(TASK OBJECTIVE) Among the entries below, find every line that contains the string "remark", then copy it.

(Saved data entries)

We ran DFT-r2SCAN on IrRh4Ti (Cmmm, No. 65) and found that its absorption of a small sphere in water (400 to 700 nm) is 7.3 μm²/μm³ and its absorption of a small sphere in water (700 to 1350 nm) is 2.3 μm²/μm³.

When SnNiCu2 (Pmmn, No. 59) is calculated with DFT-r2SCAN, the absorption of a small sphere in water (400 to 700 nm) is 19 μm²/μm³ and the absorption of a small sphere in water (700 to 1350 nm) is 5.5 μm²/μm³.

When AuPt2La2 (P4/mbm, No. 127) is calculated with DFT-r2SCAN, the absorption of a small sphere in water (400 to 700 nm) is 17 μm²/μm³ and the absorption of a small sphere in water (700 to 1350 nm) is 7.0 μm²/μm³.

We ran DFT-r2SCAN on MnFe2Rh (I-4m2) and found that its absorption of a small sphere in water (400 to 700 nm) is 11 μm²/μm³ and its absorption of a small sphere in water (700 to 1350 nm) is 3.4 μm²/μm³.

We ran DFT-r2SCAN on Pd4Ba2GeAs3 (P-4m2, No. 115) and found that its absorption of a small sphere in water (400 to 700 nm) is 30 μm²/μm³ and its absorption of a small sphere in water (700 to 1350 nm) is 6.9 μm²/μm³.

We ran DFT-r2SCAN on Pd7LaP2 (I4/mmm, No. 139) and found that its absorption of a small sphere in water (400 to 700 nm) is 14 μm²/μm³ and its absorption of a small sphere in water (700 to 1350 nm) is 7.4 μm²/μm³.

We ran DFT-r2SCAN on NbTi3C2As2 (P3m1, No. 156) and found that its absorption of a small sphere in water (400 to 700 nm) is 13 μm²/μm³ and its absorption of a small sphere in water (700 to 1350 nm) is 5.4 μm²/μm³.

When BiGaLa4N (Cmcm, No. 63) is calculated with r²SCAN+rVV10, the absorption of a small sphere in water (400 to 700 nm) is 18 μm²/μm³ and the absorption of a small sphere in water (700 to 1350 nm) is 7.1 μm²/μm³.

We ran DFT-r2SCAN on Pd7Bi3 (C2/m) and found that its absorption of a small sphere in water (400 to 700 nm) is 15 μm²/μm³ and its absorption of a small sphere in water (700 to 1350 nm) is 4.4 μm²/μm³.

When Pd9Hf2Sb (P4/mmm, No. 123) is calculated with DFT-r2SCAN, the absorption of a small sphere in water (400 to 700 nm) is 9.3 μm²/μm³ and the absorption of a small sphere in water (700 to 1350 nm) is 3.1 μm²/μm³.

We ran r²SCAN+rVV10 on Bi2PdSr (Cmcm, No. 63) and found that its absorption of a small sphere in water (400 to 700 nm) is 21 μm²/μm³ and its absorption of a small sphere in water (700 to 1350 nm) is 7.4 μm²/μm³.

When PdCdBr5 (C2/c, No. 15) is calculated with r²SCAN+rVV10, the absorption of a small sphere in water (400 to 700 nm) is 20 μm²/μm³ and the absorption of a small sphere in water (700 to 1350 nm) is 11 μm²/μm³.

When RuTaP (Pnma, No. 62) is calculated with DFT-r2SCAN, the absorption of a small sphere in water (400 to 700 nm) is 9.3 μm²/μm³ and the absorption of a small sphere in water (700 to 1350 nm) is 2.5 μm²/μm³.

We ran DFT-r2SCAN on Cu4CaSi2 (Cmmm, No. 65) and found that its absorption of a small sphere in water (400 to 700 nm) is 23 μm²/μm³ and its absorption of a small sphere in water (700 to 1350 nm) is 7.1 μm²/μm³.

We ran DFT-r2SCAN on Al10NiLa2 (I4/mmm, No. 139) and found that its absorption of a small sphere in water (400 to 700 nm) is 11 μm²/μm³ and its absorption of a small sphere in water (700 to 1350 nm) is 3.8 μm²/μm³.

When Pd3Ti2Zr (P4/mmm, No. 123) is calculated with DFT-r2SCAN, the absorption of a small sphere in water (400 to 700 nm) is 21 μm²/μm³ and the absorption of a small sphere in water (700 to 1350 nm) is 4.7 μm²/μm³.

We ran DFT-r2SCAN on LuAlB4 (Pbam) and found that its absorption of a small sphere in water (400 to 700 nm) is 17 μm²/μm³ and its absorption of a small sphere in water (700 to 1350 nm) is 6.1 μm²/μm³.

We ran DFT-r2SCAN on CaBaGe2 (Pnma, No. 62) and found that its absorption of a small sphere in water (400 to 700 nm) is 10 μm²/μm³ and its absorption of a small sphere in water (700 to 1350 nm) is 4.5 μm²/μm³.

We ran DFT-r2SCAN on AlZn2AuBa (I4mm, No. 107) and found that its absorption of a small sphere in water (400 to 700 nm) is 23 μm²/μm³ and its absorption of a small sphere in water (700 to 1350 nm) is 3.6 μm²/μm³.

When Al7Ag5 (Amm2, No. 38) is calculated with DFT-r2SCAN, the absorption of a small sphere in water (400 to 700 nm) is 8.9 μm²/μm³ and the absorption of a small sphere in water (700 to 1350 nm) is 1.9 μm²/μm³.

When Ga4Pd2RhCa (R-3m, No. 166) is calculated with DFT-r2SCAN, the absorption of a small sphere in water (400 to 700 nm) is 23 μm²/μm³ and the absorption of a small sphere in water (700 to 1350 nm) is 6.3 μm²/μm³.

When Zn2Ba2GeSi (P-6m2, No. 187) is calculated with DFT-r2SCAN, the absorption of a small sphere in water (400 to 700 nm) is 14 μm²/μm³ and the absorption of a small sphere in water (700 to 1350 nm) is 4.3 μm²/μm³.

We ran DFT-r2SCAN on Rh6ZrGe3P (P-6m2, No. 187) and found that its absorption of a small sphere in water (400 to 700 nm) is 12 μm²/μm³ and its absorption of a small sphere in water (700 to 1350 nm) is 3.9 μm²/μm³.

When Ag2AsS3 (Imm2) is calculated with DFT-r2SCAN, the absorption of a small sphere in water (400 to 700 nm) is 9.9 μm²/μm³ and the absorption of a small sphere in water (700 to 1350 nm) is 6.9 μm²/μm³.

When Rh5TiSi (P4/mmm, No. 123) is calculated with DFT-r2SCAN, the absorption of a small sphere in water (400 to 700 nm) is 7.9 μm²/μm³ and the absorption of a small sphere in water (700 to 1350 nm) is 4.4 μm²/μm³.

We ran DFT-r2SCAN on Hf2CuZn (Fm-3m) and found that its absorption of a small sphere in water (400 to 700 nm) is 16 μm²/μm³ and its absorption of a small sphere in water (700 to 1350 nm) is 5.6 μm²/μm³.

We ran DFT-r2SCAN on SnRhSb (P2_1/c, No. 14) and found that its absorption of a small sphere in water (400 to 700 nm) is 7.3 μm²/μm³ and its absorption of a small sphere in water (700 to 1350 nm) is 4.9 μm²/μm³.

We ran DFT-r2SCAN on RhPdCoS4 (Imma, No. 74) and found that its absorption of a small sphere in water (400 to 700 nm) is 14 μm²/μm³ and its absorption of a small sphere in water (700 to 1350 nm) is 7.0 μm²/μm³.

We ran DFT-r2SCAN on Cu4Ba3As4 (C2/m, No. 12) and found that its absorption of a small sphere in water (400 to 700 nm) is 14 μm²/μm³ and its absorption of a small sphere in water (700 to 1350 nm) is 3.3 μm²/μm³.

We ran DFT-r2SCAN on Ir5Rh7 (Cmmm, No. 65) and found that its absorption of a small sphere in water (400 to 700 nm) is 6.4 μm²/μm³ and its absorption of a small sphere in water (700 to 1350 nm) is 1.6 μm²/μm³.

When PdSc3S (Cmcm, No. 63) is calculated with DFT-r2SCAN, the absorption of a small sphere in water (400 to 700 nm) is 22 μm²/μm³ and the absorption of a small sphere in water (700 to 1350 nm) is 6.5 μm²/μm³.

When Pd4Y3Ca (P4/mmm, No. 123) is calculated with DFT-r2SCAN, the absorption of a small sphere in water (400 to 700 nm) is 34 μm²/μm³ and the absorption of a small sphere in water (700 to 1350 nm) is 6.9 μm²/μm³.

==

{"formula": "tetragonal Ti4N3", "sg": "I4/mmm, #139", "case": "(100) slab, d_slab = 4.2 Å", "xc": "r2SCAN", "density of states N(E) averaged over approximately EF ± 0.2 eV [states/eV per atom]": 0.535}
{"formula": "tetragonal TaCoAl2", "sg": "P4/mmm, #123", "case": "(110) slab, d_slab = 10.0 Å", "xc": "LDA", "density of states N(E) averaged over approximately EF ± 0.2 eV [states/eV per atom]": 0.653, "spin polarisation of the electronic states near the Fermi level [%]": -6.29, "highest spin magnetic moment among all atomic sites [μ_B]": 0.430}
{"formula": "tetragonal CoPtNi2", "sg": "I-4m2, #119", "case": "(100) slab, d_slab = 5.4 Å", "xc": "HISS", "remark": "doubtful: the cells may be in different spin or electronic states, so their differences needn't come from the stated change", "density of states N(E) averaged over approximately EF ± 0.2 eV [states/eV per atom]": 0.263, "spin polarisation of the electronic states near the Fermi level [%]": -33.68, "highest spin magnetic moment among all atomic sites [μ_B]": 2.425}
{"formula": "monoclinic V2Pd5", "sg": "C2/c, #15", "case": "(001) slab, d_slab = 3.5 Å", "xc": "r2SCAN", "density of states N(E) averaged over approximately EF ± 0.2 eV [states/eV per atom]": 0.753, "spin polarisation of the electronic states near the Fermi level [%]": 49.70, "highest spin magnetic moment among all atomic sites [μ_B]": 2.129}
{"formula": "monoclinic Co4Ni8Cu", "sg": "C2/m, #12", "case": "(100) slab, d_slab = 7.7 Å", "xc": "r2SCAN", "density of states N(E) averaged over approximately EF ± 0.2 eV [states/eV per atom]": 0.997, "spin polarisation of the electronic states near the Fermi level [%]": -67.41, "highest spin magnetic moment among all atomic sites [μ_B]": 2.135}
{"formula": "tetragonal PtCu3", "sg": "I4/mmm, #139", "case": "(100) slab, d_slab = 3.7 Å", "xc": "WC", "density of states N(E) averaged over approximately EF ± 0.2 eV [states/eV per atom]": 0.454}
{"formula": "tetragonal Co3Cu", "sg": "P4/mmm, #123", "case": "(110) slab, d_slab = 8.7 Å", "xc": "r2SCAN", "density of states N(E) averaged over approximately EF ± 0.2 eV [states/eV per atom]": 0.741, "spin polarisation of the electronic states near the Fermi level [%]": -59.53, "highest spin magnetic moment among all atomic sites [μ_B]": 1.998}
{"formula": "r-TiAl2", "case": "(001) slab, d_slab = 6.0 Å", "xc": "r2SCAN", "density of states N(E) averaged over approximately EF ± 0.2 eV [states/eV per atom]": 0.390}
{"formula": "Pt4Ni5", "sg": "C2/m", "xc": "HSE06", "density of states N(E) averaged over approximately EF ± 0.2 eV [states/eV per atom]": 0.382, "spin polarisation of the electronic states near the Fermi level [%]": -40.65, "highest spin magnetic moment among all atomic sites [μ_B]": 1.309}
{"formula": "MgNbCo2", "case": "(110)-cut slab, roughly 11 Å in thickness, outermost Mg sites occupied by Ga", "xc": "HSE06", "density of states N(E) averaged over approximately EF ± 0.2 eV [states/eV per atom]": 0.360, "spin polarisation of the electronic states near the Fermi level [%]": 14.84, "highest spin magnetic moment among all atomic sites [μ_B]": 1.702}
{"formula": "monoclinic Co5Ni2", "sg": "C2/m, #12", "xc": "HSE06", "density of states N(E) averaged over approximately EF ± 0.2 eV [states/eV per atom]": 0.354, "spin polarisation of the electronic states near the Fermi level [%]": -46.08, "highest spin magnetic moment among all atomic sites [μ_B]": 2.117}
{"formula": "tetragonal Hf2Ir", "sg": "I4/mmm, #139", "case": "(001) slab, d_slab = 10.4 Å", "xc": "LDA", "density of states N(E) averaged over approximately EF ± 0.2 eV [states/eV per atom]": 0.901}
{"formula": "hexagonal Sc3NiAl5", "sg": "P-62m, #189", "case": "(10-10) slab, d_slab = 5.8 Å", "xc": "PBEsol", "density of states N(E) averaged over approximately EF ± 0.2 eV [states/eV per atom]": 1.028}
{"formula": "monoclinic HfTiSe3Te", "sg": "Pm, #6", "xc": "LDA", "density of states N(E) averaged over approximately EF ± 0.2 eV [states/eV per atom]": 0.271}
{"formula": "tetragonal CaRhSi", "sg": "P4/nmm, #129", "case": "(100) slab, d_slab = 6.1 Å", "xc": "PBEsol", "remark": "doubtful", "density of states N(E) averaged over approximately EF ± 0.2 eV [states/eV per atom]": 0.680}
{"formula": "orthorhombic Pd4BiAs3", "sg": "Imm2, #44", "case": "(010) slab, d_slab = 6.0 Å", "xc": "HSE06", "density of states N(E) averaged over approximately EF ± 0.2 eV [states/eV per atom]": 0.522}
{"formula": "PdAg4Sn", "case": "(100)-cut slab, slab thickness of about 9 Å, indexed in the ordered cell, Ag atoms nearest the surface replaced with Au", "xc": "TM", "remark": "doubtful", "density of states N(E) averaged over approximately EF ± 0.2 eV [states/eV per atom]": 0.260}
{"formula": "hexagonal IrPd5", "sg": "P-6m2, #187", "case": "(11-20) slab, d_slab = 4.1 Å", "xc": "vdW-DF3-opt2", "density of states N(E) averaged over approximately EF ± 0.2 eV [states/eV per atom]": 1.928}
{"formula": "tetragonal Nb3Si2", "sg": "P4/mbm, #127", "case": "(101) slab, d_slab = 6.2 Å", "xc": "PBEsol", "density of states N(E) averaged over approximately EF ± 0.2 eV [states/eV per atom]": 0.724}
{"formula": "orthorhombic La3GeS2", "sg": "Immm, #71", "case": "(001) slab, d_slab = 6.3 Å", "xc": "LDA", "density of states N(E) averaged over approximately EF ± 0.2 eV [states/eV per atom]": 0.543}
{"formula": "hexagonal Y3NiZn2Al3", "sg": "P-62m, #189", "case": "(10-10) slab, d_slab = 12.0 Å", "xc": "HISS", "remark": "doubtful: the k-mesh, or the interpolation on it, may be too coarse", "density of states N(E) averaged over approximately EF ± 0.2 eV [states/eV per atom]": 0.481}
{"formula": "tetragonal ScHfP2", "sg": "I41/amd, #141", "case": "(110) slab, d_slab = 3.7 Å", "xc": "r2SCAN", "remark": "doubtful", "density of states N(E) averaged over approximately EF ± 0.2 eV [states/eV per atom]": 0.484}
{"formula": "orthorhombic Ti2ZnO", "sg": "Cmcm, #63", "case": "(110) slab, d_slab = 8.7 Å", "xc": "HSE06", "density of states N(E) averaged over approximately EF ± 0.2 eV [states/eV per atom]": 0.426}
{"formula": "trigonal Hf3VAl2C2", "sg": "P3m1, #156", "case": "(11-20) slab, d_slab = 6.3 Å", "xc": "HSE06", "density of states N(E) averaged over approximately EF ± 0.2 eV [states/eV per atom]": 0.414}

* * *

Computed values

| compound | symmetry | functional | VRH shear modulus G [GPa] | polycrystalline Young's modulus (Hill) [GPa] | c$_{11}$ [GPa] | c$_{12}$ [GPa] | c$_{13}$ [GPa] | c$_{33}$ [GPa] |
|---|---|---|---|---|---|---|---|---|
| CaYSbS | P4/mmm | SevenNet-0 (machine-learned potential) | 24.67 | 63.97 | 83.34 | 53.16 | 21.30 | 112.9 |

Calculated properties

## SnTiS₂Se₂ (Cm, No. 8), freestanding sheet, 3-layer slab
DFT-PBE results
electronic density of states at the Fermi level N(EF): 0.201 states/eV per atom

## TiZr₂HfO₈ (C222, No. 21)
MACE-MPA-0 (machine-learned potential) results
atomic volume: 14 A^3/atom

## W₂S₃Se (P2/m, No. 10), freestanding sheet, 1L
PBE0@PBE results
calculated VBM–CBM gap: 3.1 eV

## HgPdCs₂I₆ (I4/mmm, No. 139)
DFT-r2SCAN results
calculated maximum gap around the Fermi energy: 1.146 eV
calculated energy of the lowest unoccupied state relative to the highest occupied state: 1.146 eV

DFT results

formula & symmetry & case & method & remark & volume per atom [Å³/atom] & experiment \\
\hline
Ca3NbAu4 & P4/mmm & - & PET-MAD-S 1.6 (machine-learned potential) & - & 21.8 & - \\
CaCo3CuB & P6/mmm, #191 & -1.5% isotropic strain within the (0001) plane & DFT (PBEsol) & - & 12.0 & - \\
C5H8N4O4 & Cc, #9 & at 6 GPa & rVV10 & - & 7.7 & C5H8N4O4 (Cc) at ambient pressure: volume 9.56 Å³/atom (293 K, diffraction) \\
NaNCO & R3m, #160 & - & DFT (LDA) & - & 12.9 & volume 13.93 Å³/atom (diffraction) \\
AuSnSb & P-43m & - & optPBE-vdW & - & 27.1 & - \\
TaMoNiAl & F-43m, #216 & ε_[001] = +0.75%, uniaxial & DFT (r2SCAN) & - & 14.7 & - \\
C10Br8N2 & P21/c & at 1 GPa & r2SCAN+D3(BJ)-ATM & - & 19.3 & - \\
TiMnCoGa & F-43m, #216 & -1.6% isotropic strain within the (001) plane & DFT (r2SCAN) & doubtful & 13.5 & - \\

(OUTPUT BELOW)
{"formula": "tetragonal CoPtNi2", "sg": "I-4m2, #119", "case": "(100) slab, d_slab = 5.4 Å", "xc": "HISS", "remark": "doubtful: the cells may be in different spin or electronic states, so their differences needn't come from the stated change", "density of states N(E) averaged over approximately EF ± 0.2 eV [states/eV per atom]": 0.263, "spin polarisation of the electronic states near the Fermi level [%]": -33.68, "highest spin magnetic moment among all atomic sites [μ_B]": 2.425}
{"formula": "tetragonal CaRhSi", "sg": "P4/nmm, #129", "case": "(100) slab, d_slab = 6.1 Å", "xc": "PBEsol", "remark": "doubtful", "density of states N(E) averaged over approximately EF ± 0.2 eV [states/eV per atom]": 0.680}
{"formula": "PdAg4Sn", "case": "(100)-cut slab, slab thickness of about 9 Å, indexed in the ordered cell, Ag atoms nearest the surface replaced with Au", "xc": "TM", "remark": "doubtful", "density of states N(E) averaged over approximately EF ± 0.2 eV [states/eV per atom]": 0.260}
{"formula": "hexagonal Y3NiZn2Al3", "sg": "P-62m, #189", "case": "(10-10) slab, d_slab = 12.0 Å", "xc": "HISS", "remark": "doubtful: the k-mesh, or the interpolation on it, may be too coarse", "density of states N(E) averaged over approximately EF ± 0.2 eV [states/eV per atom]": 0.481}
{"formula": "tetragonal ScHfP2", "sg": "I41/amd, #141", "case": "(110) slab, d_slab = 3.7 Å", "xc": "r2SCAN", "remark": "doubtful", "density of states N(E) averaged over approximately EF ± 0.2 eV [states/eV per atom]": 0.484}
formula & symmetry & case & method & remark & volume per atom [Å³/atom] & experiment \\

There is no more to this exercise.